It's actually a virtual machine, and I seem to recall reading something about the
virtualised gettimeofday() being slow. OK, that explains it. Thanks.
>> But the peculiar behaviour of explain-analyse is really a distraction from
>> the fact that the query is slow, especially when the limit value is large.
>
> You need a "hashed subplan" for NOT IN to work reasonably fast. The
> fact you're not getting one suggests you either have to raise work_mem,
> or you're using some weird datatype that doesn't support hashing.

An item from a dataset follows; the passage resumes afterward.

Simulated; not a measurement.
{"formula": "Cd5SeS4", "space_group": "R3m", "property": "Seebeck coefficient against doping and temperature", "of": {"carriers": "holes"}, "method": {"name": "Boltzmann equation at a constant relaxation time, on r²SCAN's bands with spin–orbit coupling and without rVV10", "program": "The DFT code and BoltzTraP2 26.3.1"}, "notes": ["BoltzTraP2 interpolated the bands from 57 k-points that symmetry leaves distinct, and misses further points near the edges by about 2 meV.", "Each mass is that of one parabolic band with as many holes and the same conductivity or Seebeck coefficient.", "While one sign of carrier conducts, the coefficient depends on how the relaxation time changes with energy, and not on its length. The second set of values has scattering in proportion to the density of states, which in doped crystals missed measurements by more, nearly always falling short, and sometimes had the wrong sign.", "Doping only moves the Fermi level in the static crystal's bands, which is crude at 10²¹ per cm³. Phonon drag and polarons are left out, and whether the crystal can be so doped or so heated isn't calculated.", "The remaining notes are on the crystal's structure and ground state.", "The gap in r²SCAN+rVV10 is typically 20 to 30% too narrow, by our tests."], "caution": "Some of these results are doubtful; see the notes after them.", "values": {"net_doping_per_cm3": [1e+18, 1e+19, 1e+20, 1e+21], "seebeck_coefficient_microvolt_per_K": {"300 K": [434, 237, 74, 26], "600 K": [526, 330, 157, 59], "900 K": [592, 402, 220, 94]}, "seebeck_coefficient_with_scattering_by_density_of_states_microvolt_per_K": {"300 K": [402, 205, 32, 6], "600 K": [475, 278, 96, 18], "900 K": [468, 332, 148, 32]}, "seebeck_coefficient_by_axis_microvolt_per_K": {"a": {"300 K": [434, 237, 74, 23], "600 K": [526, 330, 156, 53], "900 K": [592, 399, 217, 87]}, "c": {"300 K": [477, 281, 131, 166], "600 K": [768, 575, 418, 202], "900 K": [625, 690, 488, 208]}}, "conductivity_over_relaxation_time_1e18_per_ohm_m_s": {"300 K": [0.041, 0.39, 2.7, 18], "600 K": [0.029, 0.28, 2.4, 18], "900 K": [0.024, 0.24, 2.2, 17]}, "conductivity_over_relaxation_time_by_axis_1e18_per_ohm_m_s": {"a": {"300 K": [0.061, 0.59, 4.0, 27], "600 K": [0.044, 0.43, 3.5, 25], "900 K": [0.036, 0.35, 3.2, 24]}, "c": {"300 K": [0.0001, 0.001, 0.0099, 1.3], "600 K": [0.00018, 0.0018, 0.024, 2.2], "900 K": [0.00066, 0.0058, 0.072, 2.8]}}, "undoped_seebeck_coefficient_microvolt_per_K": {"600 K": -693, "900 K": -498}, "undoped_seebeck_coefficient_with_scattering_by_density_of_states_microvolt_per_K": {"600 K": -933, "900 K": -634}, "undoped_seebeck_coefficient_by_axis_microvolt_per_K": {"a": {"600 K": -565, "900 K": -413}, "c": {"600 K": -1020, "900 K": -710}}, "undoped_conductivity_over_relaxation_time_1e18_per_ohm_m_s": {"600 K": 6.9e-05, "900 K": 0.0044}, "undoped_conductivity_over_relaxation_time_by_axis_1e18_per_ohm_m_s": {"a": {"600 K": 7.4e-05, "900 K": 0.0047}, "c": {"600 K": 5.8e-05, "900 K": 0.0038}}, "undoped_carriers_of_each_sign_per_cm3": {"600 K": 350000000000000.0, "900 K": 2.4e+16}, "fermi_level_below_the_valence_band_top_eV": {"300 K": [-0.08, -0.02, 0.08, 0.36], "600 K": [-0.21, -0.09, 0.06, 0.35], "900 K": [-0.37, -0.19, 0.01, 0.33]}, "conductivity_mass_in_electron_masses": {"300 K": [0.69, 0.72, 1.0, 1.6], "600 K": [0.97, 0.99, 1.2, 1.6], "900 K": [1.2, 1.2, 1.3, 1.7]}, "seebeck_mass_in_electron_masses": {"300 K": [0.63, 0.61, 0.55, 0.87], "600 K": [0.64, 0.65, 0.7, 1.0], "900 K": [0.75, 0.76, 0.82, 1.1]}, "highest_power_factor_over_relaxation_time_1e10_W_per_m_K2_s": {"300 K": 2.8, "600 K": 7.7, "900 K": 15}, "doping_at_that_power_factor_per_cm3": {"300 K": 5e+20, "600 K": 5e+20, "900 K": 1e+21}, "seebeck_coefficient_at_that_power_factor_microvolt_per_K": {"300 K": 56, "600 K": 92, "900 K": 94}, "with_a_coefficient_of_at_least_100_microvolt_per_K": {"highest_power_factor_over_relaxation_time_1e10_W_per_m_K2_s": {"300 K": 2.4, "600 K": 7.6, "900 K": 15}, "doping_at_that_power_factor_per_cm3": {"300 K": 2e+19, "600 K": 4e+20, "900 K": 9e+20}, "seebeck_coefficient_at_that_power_factor_microvolt_per_K": {"300 K": 177, "600 K": 101, "900 K": 100}}, "gap_of_these_bands_eV": 1.11}, "structure": {"cell": {"a": 4.171, "c": 51.13}, "sites": [["Cd", "3a", 0, 0, 0], ["Cd", "3a", 0, 0, 0.1965], ["Cd", "3a", 0, 0, 0.3987], ["Cd", "3a", 0, 0, 0.5955], ["Cd", "3a", 0, 0, 0.7976], ["Se", "3a", 0, 0, 0.6471], ["S", "3a", 0, 0, 0.0494], ["S", "3a", 0, 0, 0.2461], ["S", "3a", 0, 0, 0.4483], ["S", "3a", 0, 0, 0.8472]], "relaxed_in": "r²SCAN+rVV10", "starting_structure": "a calculated one from the Alexandria database"}, "ground_state": {"method": "r²SCAN+rVV10", "program": "dft", "energy_above_hull_meV_per_atom": 7, "magnetic_order": "none"}, "notes_on_the_results": {"notes": ["The bands have a gap of 1.11 eV, against a gap of 1.21 eV without spin–orbit coupling.", "Within 0.3 eV of their top, the valence bands have maxima at Γ (one valley) and at Γ (one valley, 0.18 eV lower).", "The undoped values hang on the gap, and the coefficient above all on the assumption that electrons and holes have the same relaxation time. At 600 and 900 K they hold only for a perfect crystal, since a real one's defects can outnumber so few carriers. At 600 K the coefficient can be tens of μV/K off, since the sums count no state over 18 kT from the Fermi level. At 300 K the gap is too wide for the sums to give them.", "The values without an axis are for grains of all orientations side by side. It can conduct under 5% as well along c as it does at best, so the coefficient there is of little use, and a few carriers of the other sign can set it.", "The highest power factor is sought among the dopings of 10¹⁷ to 10²¹ per cm³ that give the coefficient the carriers' own sign, and leave the Fermi level within 0.5 eV of the gap. At 900 K it is still rising at one of those limits. At 300, 600 and 900 K its coefficient is under 100 μV/K in size, so the carriers' own conduction of heat would leave a poor thermoelectric."], "on_the_method": {"known_error": "In our only tests with gaps over 1 eV in r²SCAN, on three oxides and TiCoSb, whose gaps reach 2.2 eV, it fell short of all 14 measured coefficients, typically by a third."}}, "run_times": {"this_property": ["r²SCAN single point, 2 runs (10 atoms): 6 s (49 k-points) and 14 s (196 k-points) on 4 vCPUs.", "r²SCAN single point with band energies, 2 runs (10 atoms, 49 k-points): 8 s (bands at 3 k-points) and 13 s (bands at 28 k-points) on 4 vCPUs.", "r²SCAN+SOC single point with band energies, 3 runs (10 atoms, 49 k-points): from 15 s (bands at 24 k-points) to 25 s (bands at 32 k-points) on 16 vCPUs (AMD EPYC), summing to 60 s.", "BoltzTraP2, band interpolation and Boltzmann transport (10 atoms, 26 bands, 57 irreducible k-points): 6 s on 4 vCPUs (AMD EPYC).", "BoltzTraP2, band interpolation and search for valleys (10 atoms, 26 bands, 57 irreducible k-points): 5 s on 4 vCPUs (AMD EPYC).", "Together these used 19 vCPU-minutes."]}}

It's an int, and yes, increasing work_mem makes it use a hashed subplan:
QUERY PLAN
----------------------------------------------------------------------------------------------------------------------------------
Limit (cost=4209.76..4213.61 rows=10 width=4) (actual time=5432.840..5461.518 rows=10 loops=1)

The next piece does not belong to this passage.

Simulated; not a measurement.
{"formula": "Fe5NiRh6", "space_group": "Cmmm", "property": "relaxed structure and formation energy", "method": {"name": "r²SCAN", "program": "dft", "known_error": "On magnetic metals in our tests, it missed measured formation enthalpies by 0.08 eV per atom and volumes by 2% on average. Its competing phases and elements may have used any of our builds. Put on one zero, their energies agreed within 0.13 meV per atom in nine of ten, but about one magnetic run in fifty ended in another state."}, "notes": ["A learned potential took the relaxation's first steps, and DFT finished it. No distortion of lower symmetry was looked for, except any that an order of spins or orbitals brings, so the crystal may be unstable against one.", "The hull is built from a list of measured and predicted phases of these elements, in the same method. Most of those were relaxed by a learned potential and then loosely by DFT, which in a few left the potential's cell as it was.", "In our tests the cohesive energies of 22 transition metals missed by 0.4 eV per atom on average, and a compound carries its elements' errors in proportion.", "The states at the Fermi level are averaged over about 0.1 eV.", "A label such as Fe1 counts that element's sites, in the structure's order.", "The formation energy is relative to ferromagnetic bcc Fe, ferromagnetic fcc Ni and fcc Rh.", "Our list of phases has no other structure of this formula, so none was compared.", "r²SCAN puts the magnetic metals Cr, Fe and Co too low in energy beside many of their compounds, so one that has been made can seem unstable, most of all where that element is among its competing phases. In our tests, the formation energies of CoSb, Co₂P, Zr₂Co, HfCo₂, FeGe, FeSi and Cr₃Si lay about 0.1 to 0.2 eV per atom above measured ones, but those of Pt's alloys with Cr or Fe (CrPt₃, FePt, FePt₃ and Fe₃Pt) lay about as far below.", "The calculation leaves out spin–orbit coupling, which is strong on Rh, and can change or remove the moments, and with them the order and any gap.", "r²SCAN can give a metal moments that are too large, or that the real one lacks, and can choose the wrong order."], "caution": "Some of these results are doubtful; see the notes after them.", "structure": {"cell": {"a": 4.21, "b": 12.651, "c": 5.984}, "sites": [["Fe", "2a", 0, 0, 0], ["Fe", "4i", 0, 0.3333, 0], ["Fe", "4j", 0, 0.3379, 0.5], ["Ni", "2d", 0, 0, 0.5], ["Rh", "4l", 0, 0.5, 0.2436], ["Rh", "8n", 0, 0.1688, 0.2498]], "relaxed_in": "r²SCAN", "before_relaxation": {"source": "a calculated one from the Alexandria database", "space_group": "Cmmm", "cell": {"a": 3.849, "b": 11.58, "c": 7.127}, "sites": [["Fe", "2a", 0, 0, 0], ["Fe", "4i", 0, 0.3292, 0], ["Fe", "4j", 0, 0.3411, 0.5], ["Ni", "2d", 0, 0, 0.5], ["Rh", "4l", 0, 0.5, 0.2444], ["Rh", "8n", 0, 0.1663, 0.2567]]}}, "values": {"formation_energy_eV_per_atom": -0.2, "energy_above_hull_meV_per_atom": 0, "cohesive_energy_eV_per_atom": 5.25, "band_gap_eV": 0.0, "states_at_fermi_level_per_eV_per_atom": 0.54, "unenhanced_sommerfeld_coefficient_mJ_per_K2_per_mol_of_atoms": 1.27, "density_g_per_cm3": 9.95, "volume_Å3_per_atom": 13.28, "magnetic_order": "ferromagnetic", "kind_of_order_is_decided_in_this_method": true, "net_moment_μB_per_formula_unit": 23.91, "dimensions_of_bonding": 3, "is_polar": false, "nearest_neighbours_Å": {"Fe–Rh": 2.56, "Ni–Rh": 2.6}, "neighbours": {"Fe1": "8 Rh (4 at 2.56 and 4 at 2.61 Å), 4 Fe at 2.98 Å and 2 Ni at 2.99 Å", "Fe2": "8 Rh (4 at 2.56 and 4 at 2.58 Å) and 6 Fe (4 at 2.98 and 2 at 2.99 Å)", "Fe3": "8 Rh (2 at 2.56, 4 at 2.58 and 2 at 2.61 Å), 2 Ni at 2.94 Å and 4 Fe (2 at 2.99 and 2 at 3.06 Å)", "Ni": "8 Rh (4 at 2.60 and 4 at 2.61 Å) and 6 Fe (4 at 2.94 and 2 at 2.99 Å)", "Rh1": "6 Fe at 2.56 Å, 2 Ni at 2.60 Å and 6 Rh (1 at 2.92, 4 at 3.00 and 1 at 3.07 Å)", "Rh2": "7 Fe (1 at 2.56, 4 at 2.58 and 2 at 2.61 Å), 1 Ni at 2.61 Å and 6 Rh (2 at 2.94, 2 at 2.99 and 2 at 3.00 Å)"}, "lowest_mixture_of_other_formulas": [{"formula": "FeRh", "space_group": "Pm-3m", "share_of_atoms": 0.722, "formation_energy_eV_per_atom": -0.235, "structure_is_from": "the Materials Project"}, {"formula": "FeNi2Rh", "space_group": "P4/mmm", "share_of_atoms": 0.167, "formation_energy_eV_per_atom": -0.135, "structure_is_from": "Alexandria"}, {"formula": "FeRh7", "space_group": "Fm-3m", "share_of_atoms": 0.111, "formation_energy_eV_per_atom": -0.065, "structure_is_from": "Alexandria"}], "energy_above_that_mixture_meV_per_atom": 0}, "notes_on_the_results": {"notes": ["The crystal's relaxation moved far from the starting structure."]}, "run_times": {"relaxation_and_ground_state": ["The learned potential PET-OMat, first guess at the structure, which DFT may not use (12 atoms): 9 s on 4 vCPUs (AMD EPYC).", "r²SCAN single point, 14 runs (12 atoms): from 22 s (192 k-points, light settings) to 1.8 min (192 k-points, spin-polarised, light settings) on 4 vCPUs (Intel Xeon), summing to 13 min.", "r²SCAN single point, 25 runs (spin-polarised): from 23 s (12 atoms, 288 k-points, light settings) to 2.7 min (24 atoms, 96 k-points, light settings) on 16 vCPUs (Intel Xeon), summing to 26 min.", "r²SCAN relaxation, 4 runs (12 atoms, spin-polarised): from 29 s (270 k-points, 3 steps) to 47 s (240 k-points, 10 steps) on 16 vCPUs (Intel Xeon), summing to 2.4 min.", "r²SCAN single point with band energies (12 atoms, 540 k-points, bands at 244 k-points, spin-polarised): 62 s on 16 vCPUs (Intel Xeon).", "Together these used 8.6 vCPU-hours."]}}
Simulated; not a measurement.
{"formula": "K2(OH)Br", "space_group": "P2_1/m", "property": "Seebeck coefficient against doping and temperature", "of": {"carriers": "electrons"}, "method": {"name": "Boltzmann equation at a constant relaxation time, on r²SCAN's bands with spin–orbit coupling", "program": "The DFT code and BoltzTraP2 26.3.1", "known_error": "In our only tests with gaps over 1 eV in r²SCAN, on three oxides and TiCoSb, whose gaps reach 2.2 eV, it fell short of all 14 measured coefficients, typically by a third."}, "notes": ["BoltzTraP2 interpolated the bands from 137 k-points that symmetry leaves distinct, and misses further points near the edges by about 1 meV.", "Each mass is that of one parabolic band with as many electrons and the same conductivity or Seebeck coefficient.", "The values without an axis are for grains of all orientations side by side. In so low a symmetry the axes are the conductivity's principal ones, which are found anew at each doping and temperature.", "While one sign of carrier conducts, the coefficient depends on how the relaxation time changes with energy, and not on its length. The second set of values has scattering in proportion to the density of states, which in doped crystals missed measurements by more, nearly always falling short, and sometimes had the wrong sign.", "The highest power factor is sought among the dopings of 10¹⁷ to 10²¹ per cm³ that give the coefficient the carriers' own sign, and leave the Fermi level within 0.5 eV of the gap.", "Doping only moves the Fermi level in the static crystal's bands, which is crude at 10²¹ per cm³. Phonon drag and polarons are left out, and whether the crystal can be so doped or so heated isn't calculated.", "The remaining notes are on the crystal's structure and ground state.", "The gap in r²SCAN is typically 20 to 30% too narrow, by our tests."], "caution": "Some of these results are doubtful; see the notes after them.", "values": {"net_doping_per_cm3": [1e+18, 1e+19, 1e+20, 1e+21], "seebeck_coefficient_microvolt_per_K": {"300 K": [-385, -196, -60, null], "600 K": [-475, -280, -111, null], "900 K": [-528, -332, -151, null]}, "seebeck_coefficient_with_scattering_by_density_of_states_microvolt_per_K": {"300 K": [-336, -154, -38, null], "600 K": [-426, -233, -76, null], "900 K": [-478, -283, -109, null]}, "seebeck_coefficient_by_axis_microvolt_per_K": {"best conducting": {"300 K": [-385, -196, -60, null], "600 K": [-475, -280, -111, null], "900 K": [-529, -333, -152, null]}, "second": {"300 K": [-385, -196, -60, null], "600 K": [-475, -280, -111, null], "900 K": [-528, -332, -151, null]}, "third": {"300 K": [-384, -195, -60, null], "600 K": [-474, -279, -110, null], "900 K": [-528, -331, -150, null]}}, "conductivity_over_relaxation_time_1e18_per_ohm_m_s": {"300 K": [0.065, 0.64, 6.1, null], "600 K": [0.063, 0.63, 6.0, null], "900 K": [0.061, 0.61, 5.9, null]}, "conductivity_over_relaxation_time_by_axis_1e18_per_ohm_m_s": {"best conducting": {"300 K": [0.066, 0.66, 6.3, null], "600 K": [0.064, 0.64, 6.2, null], "900 K": [0.063, 0.63, 6.1, null]}, "second": {"300 K": [0.064, 0.64, 6.1, null], "600 K": [0.063, 0.62, 6.0, null], "900 K": [0.061, 0.61, 5.9, null]}, "third": {"300 K": [0.063, 0.63, 6.0, null], "600 K": [0.061, 0.61, 5.9, null], "900 K": [0.06, 0.59, 5.7, null]}}, "fermi_level_above_the_conduction_band_bottom_eV": {"300 K": [-0.05, 0.02, 0.17, null], "600 K": [-0.15, -0.03, 0.16, null], "900 K": [-0.28, -0.1, 0.14, null]}, "conductivity_mass_in_electron_masses": {"300 K": [0.44, 0.44, 0.46, null], "600 K": [0.45, 0.45, 0.47, null], "900 K": [0.46, 0.46, 0.48, null]}, "seebeck_mass_in_electron_masses": {"300 K": [0.43, 0.43, 0.44, null], "600 K": [0.43, 0.43, 0.44, null], "900 K": [0.44, 0.44, 0.44, null]}, "highest_power_factor_over_relaxation_time_1e10_W_per_m_K2_s": {"300 K": 2.7, "600 K": 7.5, "900 K": 14}, "doping_at_that_power_factor_per_cm3": {"300 K": 3e+19, "600 K": 7e+19, "900 K": 1e+20}, "seebeck_coefficient_at_that_power_factor_microvolt_per_K": {"300 K": -130, "600 K": -132, "900 K": -136}, "gap_of_these_bands_eV": 4.28}, "structure": {"cell": {"a": 6.71, "b": 4.248, "c": 8.47, "beta": 108.15}, "sites": [["K", "2e", 0.205, 0.25, 0.3818], ["K", "2e", 0.2098, 0.25, 0.966], ["O", "2e", 0.8135, 0.25, 0.8281], ["H", "2e", 0.6622, 0.25, 0.7887], ["Br", "2e", 0.6784, 0.25, 0.3]], "relaxed_in": "r²SCAN", "starting_structure": "a calculated one from the Materials Project"}, "ground_state": {"method": "r²SCAN", "program": "dft", "energy_above_hull_meV_per_atom": 3, "magnetic_order": "none"}, "notes_on_the_results": {"notes": ["The bands have a gap of 4.28 eV, against a gap of 4.29 eV without spin–orbit coupling.", "Within 0.3 eV of their bottom, the conduction bands have minima at Γ (one valley).", "A null Seebeck coefficient at one doping is where the Fermi level would lie over 0.5 eV beyond the gap, which wasn't calculated."]}, "run_times": {"this_property": ["r²SCAN+SOC single point with band energies, 3 runs (10 atoms, 36 k-points): from 7 s (bands at 56 k-points) to 15 s (bands at 46 k-points) on 16 vCPUs, summing to 31 s.", "BoltzTraP2, band interpolation and Boltzmann transport (10 atoms, 8 bands, 137 irreducible k-points): 6 s on 4 vCPUs (Intel Xeon).", "BoltzTraP2, band interpolation and search for valleys (10 atoms, 8 bands, 137 irreducible k-points): 2 s on 4 vCPUs (Intel Xeon).", "Together these used 8.8 vCPU-minutes."]}}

-> Seq Scan on messages (cost=4209.76..11608.23 rows=19218 width=4) (actual time=5432.776..5460.859 rows=10
loops=1)
Filter: (NOT (hashed subplan))
SubPlan
-> Seq Scan on part_tsearch (cost=0.00..4115.01 rows=37901 width=4) (actual time=0.390..2984.783
rows=37907loops=1)
Total runtime: 5468.817 ms
So presumably work_mem must be greater than some function of the size of the
table in the subquery. Is there some way to work that out? This (virtual)
machine doesn't have an enormous amount of RAM so I like to keep settings
like this "as high as necessary but no higher".

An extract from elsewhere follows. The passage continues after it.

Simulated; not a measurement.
{"formula": "Cd4OS3", "space_group": "Pmn2_1", "property": "Seebeck coefficient against doping and temperature", "of": {"carriers": "electrons"}, "method": {"name": "Boltzmann equation at a constant relaxation time, on HSE06's bands with spin–orbit coupling, as our own script fitted them to its levels and r²SCAN's", "program": "The DFT code and BoltzTraP2 26.3.1", "known_error": "In our only tests with gaps over 1 eV in r²SCAN, on three oxides and TiCoSb, whose gaps reach 2.2 eV, it fell short of all 14 measured coefficients, typically by a third."}, "notes": ["BoltzTraP2 interpolated the bands from 93 k-points that symmetry leaves distinct, and misses further points near the edges by about 3 meV.", "Each mass is that of one parabolic band with as many electrons and the same conductivity or Seebeck coefficient.", "The values without an axis are for grains of all orientations side by side.", "While one sign of carrier conducts, the coefficient depends on how the relaxation time changes with energy, and not on its length. The second set of values has scattering in proportion to the density of states, which in doped crystals missed measurements by more, nearly always falling short, and sometimes had the wrong sign.", "The highest power factor is sought among the dopings of 10¹⁷ to 10²¹ per cm³ that give the coefficient the carriers' own sign, and leave the Fermi level within 0.5 eV of the gap.", "Doping only moves the Fermi level in the static crystal's bands, which is crude at 10²¹ per cm³. Phonon drag and polarons are left out, and whether the crystal can be so doped or so heated isn't calculated.", "The remaining notes are on the crystal's structure and ground state.", "The gap of an oxide of Zn, Cd, In or tetravalent Sn in r²SCAN is often half the real one."], "caution": "Some of these results are doubtful; see the notes after them.", "values": {"net_doping_per_cm3": [1e+18, 1e+19, 1e+20, 1e+21], "seebeck_coefficient_microvolt_per_K": {"300 K": [-267, -102, -27, null], "600 K": [-357, -173, -54, null], "900 K": [-412, -222, -80, null]}, "seebeck_coefficient_with_scattering_by_density_of_states_microvolt_per_K": {"300 K": [-217, -67, -10, null], "600 K": [-303, -125, -22, null], "900 K": [-355, -168, -36, null]}, "seebeck_coefficient_by_axis_microvolt_per_K": {"a": {"300 K": [-266, -102, -26, null], "600 K": [-356, -172, -53, null], "900 K": [-412, -222, -80, null]}, "b": {"300 K": [-267, -102, -27, null], "600 K": [-357, -173, -54, null], "900 K": [-412, -222, -79, null]}, "c": {"300 K": [-267, -102, -27, null], "600 K": [-357, -173, -54, null], "900 K": [-413, -223, -80, null]}}, "conductivity_over_relaxation_time_1e18_per_ohm_m_s": {"300 K": [0.16, 1.5, 12, null], "600 K": [0.15, 1.5, 12, null], "900 K": [0.14, 1.4, 11, null]}, "conductivity_over_relaxation_time_by_axis_1e18_per_ohm_m_s": {"a": {"300 K": [0.15, 1.5, 11, null], "600 K": [0.14, 1.4, 11, null], "900 K": [0.14, 1.3, 11, null]}, "b": {"300 K": [0.16, 1.5, 12, null], "600 K": [0.15, 1.4, 11, null], "900 K": [0.14, 1.4, 11, null]}, "c": {"300 K": [0.17, 1.6, 13, null], "600 K": [0.16, 1.6, 13, null], "900 K": [0.15, 1.5, 12, null]}}, "fermi_level_above_the_conduction_band_bottom_eV": {"300 K": [-0.01, 0.09, 0.39, null], "600 K": [-0.08, 0.07, 0.38, null], "900 K": [-0.18, 0.02, 0.37, null]}, "conductivity_mass_in_electron_masses": {"300 K": [0.18, 0.18, 0.24, null], "600 K": [0.19, 0.19, 0.24, null], "900 K": [0.2, 0.2, 0.25, null]}, "seebeck_mass_in_electron_masses": {"300 K": [0.17, 0.17, 0.19, null], "600 K": [0.17, 0.18, 0.2, null], "900 K": [0.18, 0.18, 0.2, null]}, "highest_power_factor_over_relaxation_time_1e10_W_per_m_K2_s": {"300 K": 1.6, "600 K": 4.5, "900 K": 8.1}, "doping_at_that_power_factor_per_cm3": {"300 K": 6e+18, "600 K": 2e+19, "900 K": 3e+19}, "seebeck_coefficient_at_that_power_factor_microvolt_per_K": {"300 K": -132, "600 K": -136, "900 K": -135}, "gap_of_these_bands_eV": 1.77}, "structure": {"cell": {"a": 8.03, "b": 6.96, "c": 6.507}, "sites": [["Cd", "2a", 0, 0.1262, 0], ["Cd", "2a", 0, 0.8214, 0.4485], ["Cd", "4b", 0.2285, 0.6793, 0.0023], ["O", "2a", 0, 0.8263, 0.1096], ["S", "2a", 0, 0.1543, 0.6091], ["S", "4b", 0.2465, 0.3294, 0.1117]], "relaxed_in": "r²SCAN", "starting_structure": "a calculated one from the Alexandria database"}, "ground_state": {"method": "r²SCAN", "program": "dft", "energy_above_hull_meV_per_atom": 37, "magnetic_order": "none"}, "notes_on_the_results": {"notes": ["The bands are r²SCAN's, corrected by a fit to HSE06's own levels at 36 k-points. Near the edges the fit misses a point that is left out of it by about 4 meV, on average.", "The bands have a gap of 1.77 eV, against a gap of 1.14 eV in r²SCAN with spin–orbit coupling.", "Within 0.3 eV of their bottom, the conduction bands have minima at Γ (one valley).", "A null Seebeck coefficient at one doping is where the Fermi level would lie over 0.5 eV beyond the gap, which wasn't calculated."]}, "run_times": {"this_property": ["r²SCAN+SOC single point with band energies, 6 runs (16 atoms, 36 k-points): from 28 s (bands at 6 k-points) to 66 s (bands at 53 k-points) on 16 vCPUs (Intel Xeon), summing to 4.7 min.", "Gaussian-process model of a hybrid's correction to the bands, 3 runs: 1 s each on 4 vCPUs (AMD EPYC), summing to 3 s.", "HSE06+SOC single point with band energies, 4 runs (16 atoms, 12 k-points, light settings): from 3.0 min (bands at 9 k-points) to 4.5 min (bands at 6 k-points) on 32 vCPUs (Intel Xeon), summing to 14 min.", "BoltzTraP2, band interpolation and Boltzmann transport (16 atoms, 22 bands, 93 irreducible k-points): 8 s on 4 vCPUs (AMD EPYC).", "BoltzTraP2, band interpolation and search for valleys (16 atoms, 22 bands, 93 irreducible k-points): 6 s on 4 vCPUs (AMD EPYC).", "Together these used 8.8 vCPU-hours."]}}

If I understand it correctly, it is still doing a sequential scan on
part_tsearch that does not terminate early due to the limit clause. So
I'm still seeing run times that are rather worse than I think should be
possible. Can it not step through the indexes in the way that it does
for a Merge Join until it has got enough results to satisfy the limit,
and then terminate?
Thanks,
Phil.